GOAL OF THE EXERCISE: The entries should each be set down again precisely.

[Dataset items]
{"formula": "SbS₂", "sg": "C2/m", "xc": "r²SCAN+D3(BJ)", "calculated band gap [eV]": 1.47}
{"formula": "CdZnSi2SbP3", "sg": "P1", "xc": "HSE06", "calculated band gap [eV]": 1.59}
{"formula": "Ba₂HgO₂Br₂", "sg": "C2/m", "xc": "MN15-L", "calculated band gap [eV]": 4.10}
{"formula": "anticotunnite Li₂O", "xc": "HSE06", "calculated band gap [eV]": 7.52, "measured": "Li2O (Fm-3m): band gap 8.0 eV"}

DFT results

Q: What does GGA-PBEsol give for HfZrNi2Si4 (Pm, no. 6) ((001)-plane biaxial strain: -0.75%)?
A: The lattice constant a is 5.110 Å, the lattice constant b is 3.815 Å, the lattice constant c is 5.673 Å, the density is 7.499 g/cm³, the mean distance to the nearest neighbour is 2.433 Å and the shortest distance from Si to its first shell of neighbours is 2.341 Å.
WC run on GdSH (No. 129), at p = 6 GPa finished: largest spin moment on one atom = 6.943 μB
r²SCAN run on Mg2Al2MnS6 (C2/m) finished: largest spin moment on one atom = 4.398 μB
PBEsol run on HfZrMoTiO8 (P222), -0.8% uniaxial strain along [010] finished: largest spin moment on one atom = 1.106 μB, energy relative to the unstrained cell = 0.642 meV/atom, uniaxial stress, positive in tension = -2.461 GPa
r2SCAN+rVV10 run on C₄H₁₂Br₄FeP (No. 216), (001) biaxial strain, ε_∥ = +2%, ε_⊥ = 0 finished: largest spin moment on one atom = 3.865 μB
r²SCAN run on Sr2CuTeO6 (I4/m) finished: largest spin moment on one atom = 0.677 μB; vs experiment: ordered moment 0.69 μB (tetragonal double perovskite, powder, for Cu, 1.5 K, neutron diffraction)
HSE06 run on potassium iron ruthenium oxide K₂FeRuO₆ (No. 160), -1.5% axial strain in the [0001] direction finished: largest spin moment on one atom = 1.905 μB
r²SCAN run on Fe2BiSbO8 (Immm) finished: largest spin moment on one atom = 4.046 μB
PBEsol+SOC run on barium lanthanum ruthenium oxide Ba₂LaRuO₆ (No. 148), -0.8% axial strain in the [11̄00] direction finished: largest spin moment on one atom = 1.927 μB, largest orbital moment on one atom, in size = 0.031 μB; vs experiment: unstrained Ba2LaRuO6 (P-1): ordered moment 1.96 μB (powder, for Ru, neutron diffraction)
{"compound": "NiPSe", "space_group": "No. 60", "method": "r2SCAN", "density ρ [g/cc]": 5.26, "energy above the convex hull of competing phases [meV atom⁻¹]": 28, "atomisation energy per atom [eV per atom]": 3.87}
{"compound": "Ni12Ga4B", "space_group": "No. 123", "method": "PBEsol", "magnetization M [μB per atom]": 0.00}
{"compound": "Ba2NiGe2", "space_group": "No. 57", "method": "r2SCAN", "magnetization M [μB per atom]": 0.00}
{"compound": "FrSiON", "space_group": "No. 64", "method": "r2SCAN+D4", "enthalpy of formation [eV per atom]": -1.65}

Calculated properties

We ran ωB97M-V//r2SCAN+rVV10 on the reaction AlCl3(py)* + 3 H* (on O) → Al vacancy holding 3 H + AlCl3(py)(g) (py = pyridine) at a top Al atom (originally bonded to 3 O) on unmodified α-Al2O3(0001) surface (1.37 nm^2 surface supercell) (remark: not checked against measurements; a state may be metastable) and found that its desorption energy of the etch product is 2.43 eV.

Simulation summary

Compound; System; Functional; Remark; C_Q (e²qQ/h) of ¹⁷O [MHz]
amorphous InGaZnO4; "O atom (bonded to 2 In and 1 Ga; 3.29 Å from the defect) at an O vacancy holding two H (charge +2; as one H on metal and a hydroxyl; the missing O was bonded to 2 In, 1 Ga and 1 Zn; nearest metals In at 2.0 Å, Zn at 2.1 Å, Ga at 2.3 Å, In at 2.8 Å and Zn at 3.2 Å)"; HSE06 on r2SCAN geometries; "such values missed their lab check; a learned potential made the glass"; 6.36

Computed values

Within DLPNO-CCSD(T)/CBS//B3LYP-D4 plus ωB97M-V/SMD solvation, the aqueous cleavage of the Ge-H bond of Ge(SiH3)F2-H (a cluster model of SiGe) by F⁻ (3 further explicit waters, etchant at 1 mol/L, associative path) (remark: this method missed its lab check) is found to have a relative Gibbs energy of the pre-reactive complex (25 °C, separated reactants as zero) of 39.7 kJ mol⁻¹, a free energy ΔG of the reaction intermediate referenced to infinitely separated reactants (adduct, 25 °C) of 17.7 kJ mol⁻¹, a Gibbs energy of the second transition state relative to the separated reactants (Ge-O forms, Ge-H breaks and 3 H transfers, 25 °C) of 171.6 kJ/mol and a ΔG(separated reactants → product complex) at 25 °C of -16.3 kJ mol⁻¹.
Within ωB97M-V/SMD//B3LYP-D4, Si–Si oxidation by HO2⁻(aq) in silicon modeled as the Si(SiH3)3-SiH3 cluster (3 additional explicit water molecules, 1 M etchant, stepwise oxidation) (remark: this method missed its lab check; a structure keeps a stray imaginary mode) is found to have a relative Gibbs energy of the pre-reactive complex (25 °C, separated reactants as zero) of 22.6 kJ mol⁻¹.
the aqueous cleavage of the Si-O bond of Si(C3H7)(OH)2-OSiH3 (a cluster model of a low-k film or a silane's monolayer) by acid hydrolysis with H3O⁺ (3 additional explicit water molecules, 1 M etchant, associative mechanism) was studied in r2SCAN-D4/SMD//B3LYP-D4 (remark: this method missed its lab check; probably too high, as the hydronium must stay beside the bond), where its relative Gibbs energy 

Simulation summary

RbAlS2 (space group C2/c, #15) | HSE12s | onset of strong absorption (10 per μm): 5.381 eV | reflectance at 589 nm: 10.07 % | refractive index at 589 nm: 1.929 | extinction coefficient at 589 nm: 0.000 | refractive index at 193 nm: 2.824 | extinction coefficient at 193 nm: 0.800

TASK OUTPUT:
{"formula": "SbS₂", "sg": "C2/m", "xc": "r²SCAN+D3(BJ)", "calculated band gap [eV]": 1.47}
{"formula": "CdZnSi2SbP3", "sg": "P1", "xc": "HSE06", "calculated band gap [eV]": 1.59}
{"formula": "Ba₂HgO₂Br₂", "sg": "C2/m", "xc": "MN15-L", "calculated band gap [eV]": 4.10}
{"formula": "anticotunnite Li₂O", "xc": "HSE06", "calculated band gap [eV]": 7.52, "measured": "Li2O (Fm-3m): band gap 8.0 eV"}

DFT results

Q: What does GGA-PBEsol give for HfZrNi2Si4 (Pm, no. 6) ((001)-plane biaxial strain: -0.75%)?
A: The lattice constant a is 5.110 Å, the lattice constant b is 3.815 Å, the lattice constant c is 5.673 Å, the density is 7.499 g/cm³, the mean distance to the nearest neighbour is 2.433 Å and the shortest distance from Si to its first shell of neighbours is 2.341 Å.
WC run on GdSH (No. 129), at p = 6 GPa finished: largest spin moment on one atom = 6.943 μB
r²SCAN run on Mg2Al2MnS6 (C2/m) finished: largest spin moment on one atom = 4.398 μB
PBEsol run on HfZrMoTiO8 (P222), -0.8% uniaxial strain along [010] finished: largest spin moment on one atom = 1.106 μB, energy relative to the unstrained cell = 0.642 meV/atom, uniaxial stress, positive in tension = -2.461 GPa
r2SCAN+rVV10 run on C₄H₁₂Br₄FeP (No. 216), (001) biaxial strain, ε_∥ = +2%, ε_⊥ = 0 finished: largest spin moment on one atom = 3.865 μB
r²SCAN run on Sr2CuTeO6 (I4/m) finished: largest spin moment on one atom = 0.677 μB; vs experiment: ordered moment 0.69 μB (tetragonal double perovskite, powder, for Cu, 1.5 K, neutron diffraction)
HSE06 run on potassium iron ruthenium oxide K₂FeRuO₆ (No. 160), -1.5% axial strain in the [0001] direction finished: largest spin moment on one atom = 1.905 μB
r²SCAN run on Fe2BiSbO8 (Immm) finished: largest spin moment on one atom = 4.046 μB
PBEsol+SOC run on barium lanthanum ruthenium oxide Ba₂LaRuO₆ (No. 148), -0.8% axial strain in the [11̄00] direction finished: largest spin moment on one atom = 1.927 μB, largest orbital moment on one atom, in size = 0.031 μB; vs experiment: unstrained Ba2LaRuO6 (P-1): ordered moment 1.96 μB (powder, for Ru, neutron diffraction)
{"compound": "NiPSe", "space_group": "No. 60", "method": "r2SCAN", "density ρ [g/cc]": 5.26, "energy above the convex hull of competing phases [meV atom⁻¹]": 28, "atomisation energy per atom [eV per atom]": 3.87}
{"compound": "Ni12Ga4B", "space_group": "No. 123", "method": "PBEsol", "magnetization M [μB per atom]": 0.00}
{"compound": "Ba2NiGe2", "space_group": "No. 57", "method": "r2SCAN", "magnetization M [μB per atom]": 0.00}
{"compound": "FrSiON", "space_group": "No. 64", "method": "r2SCAN+D4", "enthalpy of formation [eV per atom]": -1.65}

Calculated properties

We ran ωB97M-V//r2SCAN+rVV10 on the reaction AlCl3(py)* + 3 H* (on O) → Al vacancy holding 3 H + AlCl3(py)(g) (py = pyridine) at a top Al atom (originally bonded to 3 O) on unmodified α-Al2O3(0001) surface (1.37 nm^2 surface supercell) (remark: not checked against measurements; a state may be metastable) and found that its desorption energy of the etch product is 2.43 eV.

Simulation summary

Compound; System; Functional; Remark; C_Q (e²qQ/h) of ¹⁷O [MHz]
amorphous InGaZnO4; "O atom (bonded to 2 In and 1 Ga; 3.29 Å from the defect) at an O vacancy holding two H (charge +2; as one H on metal and a hydroxyl; the missing O was bonded to 2 In, 1 Ga and 1 Zn; nearest metals In at 2.0 Å, Zn at 2.1 Å, Ga at 2.3 Å, In at 2.8 Å and Zn at 3.2 Å)"; HSE06 on r2SCAN geometries; "such values missed their lab check; a learned potential made the glass"; 6.36

Computed values

Within DLPNO-CCSD(T)/CBS//B3LYP-D4 plus ωB97M-V/SMD solvation, the aqueous cleavage of the Ge-H bond of Ge(SiH3)F2-H (a cluster model of SiGe) by F⁻ (3 further explicit waters, etchant at 1 mol/L, associative path) (remark: this method missed its lab check) is found to have a relative Gibbs energy of the pre-reactive complex (25 °C, separated reactants as zero) of 39.7 kJ mol⁻¹, a free energy ΔG of the reaction intermediate referenced to infinitely separated reactants (adduct, 25 °C) of 17.7 kJ mol⁻¹, a Gibbs energy of the second transition state relative to the separated reactants (Ge-O forms, Ge-H breaks and 3 H transfers, 25 °C) of 171.6 kJ/mol and a ΔG(separated reactants → product complex) at 25 °C of -16.3 kJ mol⁻¹.
Within ωB97M-V/SMD//B3LYP-D4, Si–Si oxidation by HO2⁻(aq) in silicon modeled as the Si(SiH3)3-SiH3 cluster (3 additional explicit water molecules, 1 M etchant, stepwise oxidation) (remark: this method missed its lab check; a structure keeps a stray imaginary mode) is found to have a relative Gibbs energy of the pre-reactive complex (25 °C, separated reactants as zero) of 22.6 kJ mol⁻¹.
the aqueous cleavage of the Si-O bond of Si(C3H7)(OH)2-OSiH3 (a cluster model of a low-k film or a silane's monolayer) by acid hydrolysis with H3O⁺ (3 additional explicit water molecules, 1 M etchant, associative mechanism) was studied in r2SCAN-D4/SMD//B3LYP-D4 (remark: this method missed its lab check; probably too high, as the hydronium must stay beside the bond), where its relative Gibbs energy 

Simulation summary

RbAlS2 (space group C2/c, #15) | HSE12s | onset of strong absorption (10 per μm): 5.381 eV | reflectance at 589 nm: 10.07 % | refractive index at 589 nm: 1.929 | extinction coefficient at 589 nm: 0.000 | refractive index at 193 nm: 2.824 | extinction coefficient at 193 nm: 0.800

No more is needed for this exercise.